PROMPT:
Use the mailing list thread about applications failing to launch to answer these:
(a) What job title does Eric Franz's signature give?
(b) Which flag does Gabe say seems to induce the problem?
(c) Which program's launch errors did Eric ask about internally?

READING TEXT:
* * * * * * * * *
[OOD-users] Looking for help applications failing to launch

Franz, Eric efranz at osc.edu
Mon Jul 30 10:16:09 EDT 2018


Gabe,

Just to let you know I’m looking into it and will respond early this week.

Thanks,
Eric

---
Eric Franz, Senior Web & Interface App Engineer
Ohio Supercomputer Center
An Ohio Technology Consortium (OH-TECH) Member
1224 Kinnear Road
Columbus, OH 43212
email: efranz at osc.edu

From: OOD-users <ood-users-bounces+efranz=osc.edu at lists.osc.edu> on behalf of Gabriel Stenger <gabeks at umich.edu>
Reply-To: User support mailing list for Open OnDemand <ood-users at lists.osc.edu>
Date: Thursday, July 26, 2018 at 3:34 PM
To: User support mailing list for Open OnDemand <ood-users at lists.osc.edu>
Subject: Re: [OOD-users] Looking for help applications failing to launch

Eric,

Sorry about taking awhile to respond.

After some rethinking and trying a few other things I have a better
understanding of what my problem is and I believe that my problem is
something specifically within the xstartup process ondemand does.

The problem I am having affects multiple programs and doesn't happen
when I start my own vncserver and connect to run the program. I have
copied the OOD xvncserver command and used it as a model, and it seems
that using the `-noxstartup`  flag induces the problem.

The default command

`vncserver -log "vnc.log" -rfbauth "vnc.passwd" -nohttpd -noxstartup
-geometry 1344x840 -idletimeout 0 2>&1`

can't be run directly from the command line, as the desktop, window
manager, and terminal are never started.  When OOD uses that command,
how are those command passed to the running Xvnc?

Where is OOD's equivalent to the xstartup script kept?  Perhaps
comparing that to our own, working xstartup will reveal the cause?  Is
there a way to use that with the command line startup?

Thanks for any pointers you have,
Gabe


On Tue, Jul 24, 2018 at 2:01 PM, Franz, Eric <efranz at osc.edu<mailto:efranz at osc.edu>> wrote:
Gabe,

Have you had any success in debugging the problem you are experiencing?

I asked internally about similar errors with launching MATLAB and this was the response I got:

>we had something might be related.
>So, the issue was that matlab confused between system libstdc++.so and build-in libstdc++.so.
* * * * * * * * *
DATASET EXCERPTS:
According to PET-OMAD-S (machine-learned potential), SnAg<sub>2</sub>CaS<sub>4</sub> [I222] (remark: doubtful: it relaxed to a cell whose proportions differ from the given one's by over 8%) has a K<sub>0</sub> of 38 GPa.
At the MACE-MPA-0 (machine-learned potential) level, MnPd<sub>8</sub> [I4/mmm] shows a K<sub>0</sub> of 141 GPa.
According to SevenNet-l3i5 (machine-learned potential), ZnNi<sub>6</sub>Zr [P-6m2] has a K<sub>0</sub> of 185 GPa.
At the SevenNet-l3i5 (machine-learned potential) level, Bi<sub>2</sub>CdHf<sub>6</sub> [P-62m] (remark: doubtful: it relaxed to a cell whose proportions differ from the given one's by over 8%) shows a K<sub>0</sub> of 112 GPa.
At the EAM (force field) level, Co<sub>3</sub>FeTi<sub>4</sub> [I4/mmm] (I4/mmm order with 50% unlike pairs) shows a K<sub>0</sub> of 132 GPa.
At the HSE03 level, Fe<sub>2</sub>CdO<sub>4</sub> [Imma] shows a K<sub>0</sub> of 176 GPa.
According to PET-OMat-S (machine-learned potential), SrNiRuGe2 [I-4m2] has a K<sub>0</sub> of 76 GPa.
At the PET-OMat-S (machine-learned potential) level, Co<sub>2</sub>MgAsP [Fmm2] (Fmm2 order) shows a K<sub>0</sub> of 124 GPa.
According to EAM (force field), Ti2Co3Al3 [P4mm] has a K<sub>0</sub> of 102 GPa.
According to DFT-PBEsol, AgMo<sub>4</sub>GeC<sub>2</sub> [P-6m2] has a K<sub>0</sub> of 212 GPa.
At the PET-OMAD-S (machine-learned potential) level, GaZnPdPt [P4mm] shows a K<sub>0</sub> of 165 GPa.
According to DFT-PBEsol, GaKBr<sub>6</sub> [P1] has a K<sub>0</sub> of 5 GPa.
At the DFT-PBEsol level, RuV<sub>5</sub> [P4/mmm] shows a K<sub>0</sub> of 225 GPa.
At the DFT-PBEsol level, AlIn<sub>2</sub>F<sub>6</sub> [C2/m] shows a K<sub>0</sub> of 53 GPa.
According to DFT-PBEsol, Sn<sub>3</sub>Cu<sub>2</sub>Ni<sub>2</sub> [Amm2] has a K<sub>0</sub> of 101 GPa.
According to PET-OMat-S (machine-learned potential), AlNiNbTa [F-43m] (on the lattice of TaMoNiAl) has a K<sub>0</sub> of 188 GPa.
At the MACE-MPA-0 (machine-learned potential) level, InPdMg<sub>5</sub> [P4/mmm] shows a K<sub>0</sub> of 43 GPa.
At the MEAM (force field) level, NiCo<sub>2</sub>Fe<sub>5</sub> [R3m] shows a K<sub>0</sub> of 194 GPa.
At the DFT-r2SCAN level, ordered W<sub>0.5</sub>Mo<sub>0.5</sub>IrCo<sub>2</sub> [Amm2] shows a K<sub>0</sub> of 278 GPa.
At the DFT-PBEsol level, BaAuZn2Si [I4mm] shows a K<sub>0</sub> of 73 GPa.
According to MACE-MPA-0 (machine-learned potential), CuNi<sub>6</sub>Pt [P4/mmm] has a K<sub>0</sub> of 197 GPa.
According to SevenNet-l3i5 (machine-learned potential), LuSmSi [I4/mmm] has a K<sub>0</sub> of 70 GPa.
According to DFT-PBEsol, GaIn<sub>2</sub>RbI<sub>4</sub> [P2/m] has a K<sub>0</sub> of 17 GPa.
At the DFT (LDA) level, MgCa<sub>3</sub>O [Pm-3m] shows a K<sub>0</sub> of 49 GPa.
According to DFT-PBEsol, Lu6CN2 [C2/m] has a K<sub>0</sub> of 92 GPa.
At the PET-OMat-S (machine-learned potential) level, Al<sub>2</sub>Fe<sub>6</sub>N [P4/mmm] shows a K<sub>0</sub> of 141 GPa.
According to DFT-PBEsol, GaNb [Pnma] has a K<sub>0</sub> of 170 GPa.
According to DFT-PBEsol, Ag<sub>5</sub>Y<sub>2</sub>Si<sub>2</sub> [P4/mmm] (on the lattice of Y2Pd5Si2) has a K<sub>0</sub> of 169 GPa.
At the PET-OMAD-S (machine-learned potential) level, AlAg<sub>2</sub>AuSc<sub>4</sub> [R-3m] (on the lattice of Sc4AuAg2In) shows a K<sub>0</sub> of 79 GPa.
According to PET-OMat-S (machine-learned potential), MnPt<sub>5</sub> [P4/mmm] (remark: not the ground state) has a K<sub>0</sub> of 177 GPa.
At the DFT-PBEsol level, Fe<sub>5</sub>BGe<sub>2</sub> [I4/mcm] shows a K<sub>0</sub> of 180 GPa.
According to r2SCAN+D3(BJ), C<sub>4</sub>H<sub>12</sub>Br<sub>2</sub>CuN<sub>20</sub> [P4nc] has a K<sub>0</sub> of 18 GPa.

Simulation summary

Calculations on monoclinic ordered CaZr₀.₅Ti₀.₅O₃ in P2₁/c, No. 14 with DFT-r2SCAN yield a V/N of 12.0 A^3/atom.

With HSE06+D3, we obtain for orthorhombic BaZn₂As₂ in Pnma, No. 62 a V/N of 22.1 A^3/atom. In experiments on it, the volume is 23.19 Å³/atom (diffraction).

Calculations on orthorhombic Nb₂VO₄ in Pnnm, No. 58 with r2SCAN+U yield a V/N of 11.5 A^3/atom.

Calculations on orthorhombic Be₂GeO₄ in Pnnm, No. 58 with DFT-r2SCAN yield a V/N of 8.0 A^3/atom.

Simulation summary

TiHfCN (P3m1) by r2SCAN meta-GGA → Debye temperature Θ$_D$ from the average sound velocity 586.0 K
hcp Mg (P63/mmc), +4.5% biaxial strain in the (10-10) plane by EAM (force field) → V/N 24.1 Å³/atom; vs measured: unstrained Mg (P63/mmc): volume = 23.79 Å³/atom (diffraction)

Calculated properties

TiBr2 (P-3m1, trigonal) by r²SCAN+D3 -> spin moment per Ti atom 1.51 μB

DFT results

VWN2 in Pmm2 was studied in PBEsol, where its lowest zone-center optical phonon frequency (negative if imaginary) equals 218.1 cm⁻¹. Measurements on Cu3Sn (Cmcm) find a volume of 14.29 Å³/atom (293 K, diffraction). Cu3Sn in P-6m2 was studied in LDA, where its V/N equals 14.5 Å³/atom. Within LDA, Sn2TiNbO6 in P4/mmm is found to have a net magnetic moment μ of 0.00 μB/atom. Within PBE, ordered Hf0.5Zr0.5N in C2/m (uniaxial [001] strain of +3%) is found to have a V/N of 12.2 Å³/atom. Zr6CN3 in R3 ((0001)-plane biaxial strain: -4.5%) was studied in PBEsol, where its density of states within about 0.2 eV of the Fermi energy equals 0.631 states/eV per atom. Within PBE, ordered Mg0.5Cd0.5Te in I-42d is found to have an energy difference ΔE with respect to the Cm phase of -2.52 meV per atom. In the lab, CdTe (F-43m) shows a hole mass of 0.66 m_e (zincblende). Within PBE, zinc-blende cadmium telluride is found to have a harmonic average of the effective mass of holes over crystal directions of 0.158 m_e. Within PBEsol, ordered Ga0.75Al0.25P0.5As0.5 in P-4m2 is found to have an arithmetic mean of the Voigt and Reuss shear moduli of 46.20 GPa, a polycrystalline Young's modulus (Hill) of 115.5 GPa, a stiffness matrix element C11 of 148.1 GPa, a stiffness matrix element C12 of 28.72 GPa and a stiffness matrix element C13 of 55.72 GPa. Within PBE, ordered Mo0.5W0.5O3 in P4mm (uniaxial [110] strain of -1.2%) (remark: doubtful: the cells may differ in a second way, such as a distortion that only some of them made, so their differences needn't come from the stated change) is found to have a harmonic average of the effective mass of holes over crystal directions of 2.398 m_e. Within PBE, CdZnO2 in R-3m is found to have a formation energy per atom of -1.12 eV per atom. ordered Sn0.5Ge0.5Se in Pmn2_1 ((010)-plane biaxial strain: -0.75%) was studied in rev-vdW-DF2, where its theoretical smallest valence-to-conduction band gap at the same k-point equals 0.755 eV. Within GW (G0W0 from PBEsol), ordered Sc0.5In0.25Al0.25N in I-4m2 is found to have a theoretical smallest valence-to-conduction band gap at the same k-point of 2.804 eV.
* * * * * * * * *
OUTPUT FOR THIS TASK:
(a) Senior Web & Interface App Engineer
(b) `-noxstartup`
(c) MATLAB